Let us know how it turns out. There are others reading this that can benefit from the comments here.
It turns out the line out of the backflow is 1 1/4” PVC pipe. What do you all recommend for the type of master valves and couplings to use?
Does it make sense to go from the backflow’s 1 1/4" PVC -> 1 1/4" T -> (two branches) 1 1/4" PVC -> 1 1/2" PVC Master -> 1" PVC (6 inches) -> Rachio WFS -> 1" PVC (6 inches) -> 1 1/4" PVC -> T (two branches combine) -> 1 1/4" PVC (master line).
Any suggestions or criticisms there?
Thanks in advance
That may be a feasable connection. I would give a little bit more length after the WFS to get better accuracy.
I have finally installed my WFM’s. See pictures. I installed valves to bypass the WFM’s if needed. I am using 3 master valves, 3 WFM’s. Pairing went very smoothly. WFM’s bypassed right now. I have I question, how do you winterize the WFM’s?
That turned out pretty nice. Way to go and nice looking work.
I only gave myself 16" before and 8" of 1" pipe not including the connections and WFM. Do you think I have compromised the accuracy of the WFM. I can always add two more boxes after the WFM to give me an additional 24" of length. You thoughts.
No need to winterize your Wireless Flow Meter.
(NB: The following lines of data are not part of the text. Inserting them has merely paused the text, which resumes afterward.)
Surrogate-model predictions for real and hypothetical materials

When the (11-1) MnCa2GeH5F5 surface (space group #15) (from the bulk band edges) is calculated with ML-r²SCAN+U, the ionization potential is 5.13 eV.
When the (10-1) surface of Ra2SiSe4 (space group P21/m) (from the bulk band edges) is calculated with ML-HSE06 hybrid DFT, the ionization potential is 4.68 eV.
When the (001) In2BeSiAs4 surface (space group #121) (from the bulk band edges) is calculated with ML-r²SCAN+rVV10, the ionization potential is 4.55 eV.
We ran ML-r²SCAN+rVV10 on the (100) strontium dinitrate surface (space group #205) (from the bulk band edges) and found that its ionization potential is 8.66 eV.
When the (010) SrTi2O4 surface (space group #43) (from the bulk band edges) is calculated with ML-HSE06 hybrid DFT, the ionization potential is 3.36 eV.
When the (31-1) Y13N15 surface (space group #12) (from the bulk band edges) is calculated with ML-r2SCAN meta-GGA, the ionization potential is 3.42 eV.
When the (100) ordered CdSe0.75S0.25 surface (space group #215) (from the bulk band edges) is calculated with ML-HSE06 hybrid DFT, the ionization potential is 6.05 eV.
We ran ML-HSE06 hybrid DFT on the (001) MoZr6Y17O36 surface (space group #1) (from the bulk band edges) and found that its ionization potential is 3.01 eV.
We ran ML-r²SCAN+U+rVV10 on the (10-10) MnRbI3 surface (space group #194) (from the bulk band edges) and found that its ionization potential is 5.45 eV.
When the (10-1) NH4SbO2 surface (space group #14) (from the bulk band edges) is calculated with ML-r²SCAN+rVV10, the ionization potential is 5.18 eV.
We ran ML-HSE06 hybrid DFT on the (011) RbCOBr4H surface (space group #2) (from the bulk band edges) and found that its ionization potential is 6.84 eV.
We ran ML-r²SCAN+rVV10 on the (110) surface of C4H4BrRbN2O3 (space group P21/c) (from the bulk band edges) and found that its ionization potential is 6.12 eV.
We ran ML-r²SCAN+U on the (010) gallium orthoarsenate surface (space group #63) (from the bulk band edges) and found that its ionization potential is 9.28 eV.
We ran ML-r2SCAN meta-GGA on the (10-10) surface of In4SiC4 (space group P63mc) (from the bulk band edges) and found that its ionization potential is 4.26 eV.
When the (101) surface of FeInV2O8 (space group C2/m) (from the bulk band edges) is calculated with ML-r²SCAN+U, the ionization potential is 8.05 eV.
When the (100) surface of BaCuO2 (space group Cmcm) (from the bulk band edges) is calculated with ML-r2SCAN meta-GGA, the ionization potential is 3.27 eV.
When the (20-3) surface of Sc(SO3)Cl (space group P21/m) (from the bulk band edges) is calculated with ML-HSE06 hybrid DFT, the ionization potential is 8.70 eV.
When the (101) RbSeBr3 surface (space group #62) (from the bulk band edges) is calculated with ML-r²SCAN+rVV10, the ionization potential is 6.10 eV.
We ran ML-r²SCAN+rVV10 on the (100) C2H20CuLi2N6O22P6 surface (space group #2) (from the bulk band edges) and found that its ionization potential is 6.33 eV.
When the (101) IrAgGeS4 surface (space group #74) (from the bulk band edges) is calculated with ML-HSE06 hybrid DFT, the ionization potential is 5.53 eV.
When the (110) FeV4TaMg4O17 surface (space group #76) (from the bulk band edges) is calculated with ML-r²SCAN+U, the ionization potential is 5.60 eV.
When the (010) CuTi4As6O24 surface (space group #2) (from the bulk band edges) is calculated with ML-HSE06 hybrid DFT, the ionization potential is 9.64 eV.
When the (01-12) surface of ScGa35N36 (space group P3m1) (from the bulk band edges) is calculated with ML-HSE06 hybrid DFT, the ionization potential is 6.31 eV.
When the (10-1) surface of Li7Fe11O20 (space group C2/m) (from the bulk band edges) is calculated with ML-HSE06 hybrid DFT, the ionization potential is 5.99 eV.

According to ML-r2SCAN, LaB6 on GaSb(110) has an interfacial energy γ of 1.2 J/m².
According to ML-r2SCAN, AgCuNiSnO4 (P2/m, #10) has a formation energy of -1.1 eV per atom.
At the ML-r2SCAN, without spin-orbit coupling, over all directions level, Sr8Zn3GaSe12 (Cm, #8) shows an electron effective mass m* of 1.2 m₀.
According to ML-r2SCAN+rVV10, Pna21 ZnCl2(010) on Fm-3m YH2(111) (remark: this method failed a lab check) has an ideal work of separation (W_sep) of 1.2 J/m².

Q: What does ML-r2SCAN give for GdNi$_{8}$Zn$_{4}$ (I4/mmm)?
A: The colour CIELAB (L*) is 82.

Task: estimate the ML-r2SCAN result for PdFeCo$_{6}$ (P4/mmm).
Answer: colour CIELAB (L*) 84

Task: estimate the ML-r2SCAN result for La$_{2}$YAs$_{36}$Pt$_{12}$ (P4mm).
Answer: colour CIELAB (L*) 76

Q: What does ML-r2SCAN give for La$_{3}$Cu$_{2}$AuSn$_{3}$ (P-62m)?
A: The colour CIELAB (L*) is 78.

Q: What does ML-r²SCAN+U give for Si18Ni8Ag5F8 (C2221)?
A: The colour CIELAB (L*) is 73.

Task: estimate the ML-r2SCAN result for Sn$_{6}$Ge (P-1).
Answer: colour CIELAB (L*) 79

Task: estimate the ML-r2SCAN result for HfMoNiB2 (Imm2).
Answer: colour CIELAB (L*) 78

Q: What does ML-r2SCAN give for La$_{2}$Pd$_{3}$ZnGe$_{4}$ (P-4m2)?
A: The colour CIELAB (L*) is 75.

Task: estimate the ML-r2SCAN result for Ni$_{9}$Al$_{2}$As (P4/mmm).
Answer: colour CIELAB (L*) 85

Task: estimate the ML-r2SCAN result for Zr$_{2}$TiRu (P4/mmm).
Answer: colour CIELAB (L*) 78

Task: estimate the ML-r2SCAN result for HfFeSi$_{2}$Ag$_{2}$ (P-6m2).
Answer: colour CIELAB (L*) 76

Task: estimate the ML-r2SCAN result for Ti2PdIn (P4/mmm).
Answer: colour CIELAB (L*) 75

It will stay in place during winterization, blowouts, and system maintenance.
As long as you have 14" of straight pipe between the backflow preventer and the valve box, you will be just fine.
Should I place insulating material in the valve box holding the WFM’s. I do blowout my system every fall.
How do i handle the controllers, turn them off, un-plug them or what?
Maybe a winterization article is in order.